Today, all of these are valid approaches to FPGA design, and all of them are supported at some level in Xilinx’s Vivado suite, with more robust support for many due in 2014. On the partnership side, the company has long-standing relationships with Mathworks (Matlab and Simulink) and National Instruments (LabVIEW and RIO) to work cooperatively on design flows that go smoothly from those companies’ respective front-end abstractions into the FPGA implementation flow.

The company has also put significant engineering into creating a smooth IP-based flow, allowing third-party IP blocks to be easily stitched together to quickly create a working FPGA implementation. The company’s “IP Integrator” has been an early hit with designers who like the correct-by-construction approach to stitching IP blocks together. When there isn’t an IP block that does exactly what you need, you might consider the company’s high-level synthesis capabilities, which allow you to synthesize C-language algorithmic blocks into optimized hardware datapaths.

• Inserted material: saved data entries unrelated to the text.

Computed values

According to r²SCAN, CdMg5SSe5 (space group P31m) has an elastic constant C33 of 81.64 GPa, an elastic constant C44 of 15.88 GPa, an energy of mixing from Cd6SSe5 and Mg6SSe5 in the P31m structure of 3.321 meV/atom, a Poisson's ratio (Hill average) of 0.348, a longitudinal speed of sound in a polycrystal of 4.630 km/s and a transverse speed of sound in a polycrystal of 2.234 km/s.

According to GGA-PBEsol, ZrSc2Mg2 (space group I4/mmm) has an elastic constant C33 of 75.57 GPa, an elastic constant C44 of 57.03 GPa, a Poisson's ratio (Hill average) of 0.243, a longitudinal speed of sound in a polycrystal of 5.475 km/s, a transverse speed of sound in a polycrystal of 3.191 km/s and an elastic Debye temperature of 371.9 K.

According to HSE, NbC (space group P-6m2) has an elastic constant C33 of 772.9 GPa, an elastic constant C44 of 37.96 GPa and a Poisson's ratio (Hill average) of 0.340. As measured, NbC (Fm-3m) has a Poisson's ratio of 0.22 (298 K).

At the GGA-PBEsol level, VWO4 (space group I4_1md) shows an elastic constant C33 of 374.1 GPa, an elastic constant C44 of 126.9 GPa and a Poisson's ratio (Hill average) of 0.311.

At the GGA-PBEsol level, Ga2Au2HfBa (space group P-6m2) shows an elastic constant C33 of 113.2 GPa, an elastic constant C44 of 26.21 GPa, a Poisson's ratio (Hill average) of 0.301, a longitudinal speed of sound in a polycrystal of 3.540 km/s, a transverse speed of sound in a polycrystal of 1.889 km/s and an elastic Debye temperature of 223.4 K.

At the GGA-PBEsol level, Ga2ZnMgSr (space group I-4m2) shows an elastic constant C33 of 89.45 GPa, an elastic constant C44 of 38.82 GPa and a Poisson's ratio (Hill average) of 0.227.

According to GGA-PBEsol, MoPd2Au2 (space group P-3m1) has an elastic constant C33 of 287.6 GPa, an elastic constant C44 of 35.13 GPa, a Poisson's ratio (Hill average) of 0.410, a longitudinal speed of sound in a polycrystal of 4.091 km/s, a transverse speed of sound in a polycrystal of 1.598 km/s and an elastic Debye temperature of 215.5 K.

At the GGA-PBEsol level, Sn2Al3RuY3 (space group P-62m) shows an elastic constant C33 of 165.8 GPa, an elastic constant C44 of 81.71 GPa, a Poisson's ratio (Hill average) of 0.230, a longitudinal speed of sound in a polycrystal of 5.232 km/s, a transverse speed of sound in a polycrystal of 3.100 km/s and an elastic Debye temperature of 368.6 K.

At the GGA-PBEsol level, Au2Pd5Sb (space group I4/mmm) shows an elastic constant C33 of 216.3 GPa, an elastic constant C44 of 73.52 GPa, a Poisson's ratio (Hill average) of 0.387, a longitudinal speed of sound in a polycrystal of 4.210 km/s, a transverse speed of sound in a polycrystal of 1.807 km/s and an elastic Debye temperature of 242.5 K.

According to HSE, Pt3LaB (space group P4mm) has an elastic constant C33 of 259.7 GPa, an elastic constant C44 of 55.24 GPa and a Poisson's ratio (Hill average) of 0.335.

At the GGA-PBEsol level, Sn3Sb2As (space group I4/mmm) shows an elastic constant C33 of 142.9 GPa, an elastic constant C44 of 17.75 GPa, a Poisson's ratio (Hill average) of 0.292, a longitudinal speed of sound in a polycrystal of 3.830 km/s, a transverse speed of sound in a polycrystal of 2.077 km/s and an elastic Debye temperature of 231.0 K.

At the GGA-PBEsol level, PdRhTi4 (space group P4/mmm) shows an elastic constant C33 of 205.3 GPa, an elastic constant C44 of 96.68 GPa, a Poisson's ratio (Hill average) of 0.309, a longitudinal speed of sound in a polycrystal of 5.980 km/s, a transverse speed of sound in a polycrystal of 3.143 km/s and an elastic Debye temperature of 422.5 K.

According to GGA-PBEsol, Sn2AgPdLa (space group P4/nmm) has an elastic constant C33 of 125.7 GPa, an elastic constant C44 of 33.38 GPa, a Poisson's ratio (Hill average) of 0.350, a longitudinal speed of sound in a polycrystal of 3.937 km/s, a transverse speed of sound in a polycrystal of 1.889 km/s and an elastic Debye temperature of 222.8 K.

At the GGA-PBEsol level, Sc4SbAs3O12 (space group R3m) shows an elastic constant C33 of 95.16 GPa, an elastic constant C44 of 22.29 GPa, a highest zone-centre vibration of the computed cell of 739.5 cm⁻¹, an energy of mixing from ScAsO3 and ScSbO3 in the R3m structure of 2.295 meV/atom, a Poisson's ratio (Hill average) of 0.341 and a longitudinal speed of sound in a polycrystal of 5.627 km/s.

At the GGA-PBEsol level, Ru2Mg2P (space group P4/mbm) shows an elastic constant C33 of 189.3 GPa, an elastic constant C44 of 46.03 GPa, a Poisson's ratio (Hill average) of 0.309, a longitudinal speed of sound in a polycrystal of 6.137 km/s, a transverse speed of sound in a polycrystal of 3.227 km/s and an elastic Debye temperature of 430.7 K.

At the GGA-PBEsol level, VW2Ge3Si3 (space group I4mm) shows an elastic constant C33 of 432.3 GPa, an elastic constant C44 of 186.9 GPa, a Poisson's ratio (Hill average) of 0.180, a longitudinal speed of sound in a polycrystal of 6.521 km/s, a transverse speed of sound in a polycrystal of 4.075 km/s and an elastic Debye temperature of 556.2 K.

At the r²SCAN level, Al2Mg6Sr (space group P4/mmm) shows an elastic constant C33 of 51.53 GPa, an elastic constant C44 of 34.40 GPa, a Poisson's ratio (Hill average) of 0.256, a longitudinal speed of sound in a polycrystal of 5.768 km/s, a transverse speed of sound in a polycrystal of 3.303 km/s and an elastic Debye temperature of 377.5 K.

According to HSE, Cd6YLa (space group P4/mmm) has an elastic constant C33 of 78.34 GPa, an elastic constant C44 of 35.74 GPa, a Poisson's ratio (Hill average) of 0.296, a longitudinal speed of sound in a polycrystal of 3.467 km/s, a transverse speed of sound in a polycrystal of 1.865 km/s and an elastic Debye temperature of 214.4 K.

At the GGA-PBEsol level, In2CuNiPd (space group P3m1) shows an elastic constant C33 of 219.4 GPa, an elastic constant C44 of 23.46 GPa, a Poisson's ratio (Hill average) of 0.377, a longitudinal speed of sound in a polycrystal of 4.236 km/s, a transverse speed of sound in a polycrystal of 1.885 km/s and an elastic Debye temperature of 248.3 K.

At the HSE level, In2Pd3La (space group P6_3/mmc) shows an elastic constant C33 of 119.7 GPa, an elastic constant C44 of 29.91 GPa and a Poisson's ratio (Hill average) of 0.349.

At the GGA-PBEsol level, WTa2Si2 (space group P4/mbm) shows an elastic constant C33 of 311.0 GPa, an elastic constant C44 of 162.7 GPa, a Poisson's ratio (Hill average) of 0.267, a longitudinal speed of sound in a polycrystal of 5.577 km/s, a transverse speed of sound in a polycrystal of 3.146 km/s and an elastic Debye temperature of 422.4 K.

At the GGA-PBEsol level, W4VSi3 (space group I4/mcm) shows an elastic constant C33 of 434.3 GPa, an elastic constant C44 of 134.8 GPa, a Poisson's ratio (Hill average) of 0.280, a longitudinal speed of sound in a polycrystal of 5.942 km/s, a transverse speed of sound in a polycrystal of 3.284 km/s and an elastic Debye temperature of 454.1 K.

At the GGA-PBEsol level, Rh4Ir5 (space group I4/mmm) shows an elastic constant C33 of 567.6 GPa, an elastic constant C44 of 251.2 GPa, a Poisson's ratio (Hill average) of 0.247, a longitudinal speed of sound in a polycrystal of 5.860 km/s, a transverse speed of sound in a polycrystal of 3.398 km/s and an elastic Debye temperature of 468.2 K.

At the r²SCAN level, PtPd2CoSe6 (space group R-3) shows an elastic constant C33 of 77.62 GPa, an elastic constant C44 of 24.94 GPa, an energy of mixing from CoPd3Se6 and CoPt3Se6 in the R-3 structure of 33.68 meV/atom, a Poisson's ratio (Hill average) of 0.330, a longitudinal speed of sound in a polycrystal of 3.699 km/s and a transverse speed of sound in a polycrystal of 1.865 km/s.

The most challenging group to address is that of software engineers wanting to accelerate algorithms into heterogeneous computing systems, including hardware accelerators. By the second half of this year, the company plans to support C/C++ and OpenCL implementation flows with Vivado. OpenCL support may be a bit of a concession to archrival Altera – who has been touting OpenCL support for the past couple of years. OpenCL is popular for writing software-targeting parallel computing platforms such as GPUs. In many applications, FPGAs can deliver superior performance to GPUs, with a fraction of the power consumption. The key to achieving that, however, is to generate an optimized FPGA implementation from an OpenCL description, without requiring the software developer to become an expert in FPGA hardware architecture and design methods.

Feist said that these alternative abstractions could deliver on the order of 15x the productivity of a straight RTL-based flow for designers in these application domains. They also work to eliminate the “over the wall” handoff of algorithms from the “algorithm guy” to the “FPGA expert” – which is a step that often involves complicated communication between engineering disciplines. Simply the elimination of the requirement to understand RTL design in order to prototype an algorithm using FPGAs is a major door-opener for many engineering teams.

It isn’t clear at this point which of these abstractions might generate the “home run” that propels FPGAs into widespread adoption in a new application area. Certainly the programming languages like OpenCL that promise to allow software engineers to target FPGAs just like they would target a conventional processor or a GPU have the potential to unlock enormous new audiences for FPGAs. However, widespread adoption of any technology depends on a number of funky factors – providing the right tools and hardware platforms are certainly necessary ingredients in that recipe, but they don’t provide any guarantee of success. We’ll all just have to watch and wait to see what takes off and what doesn’t.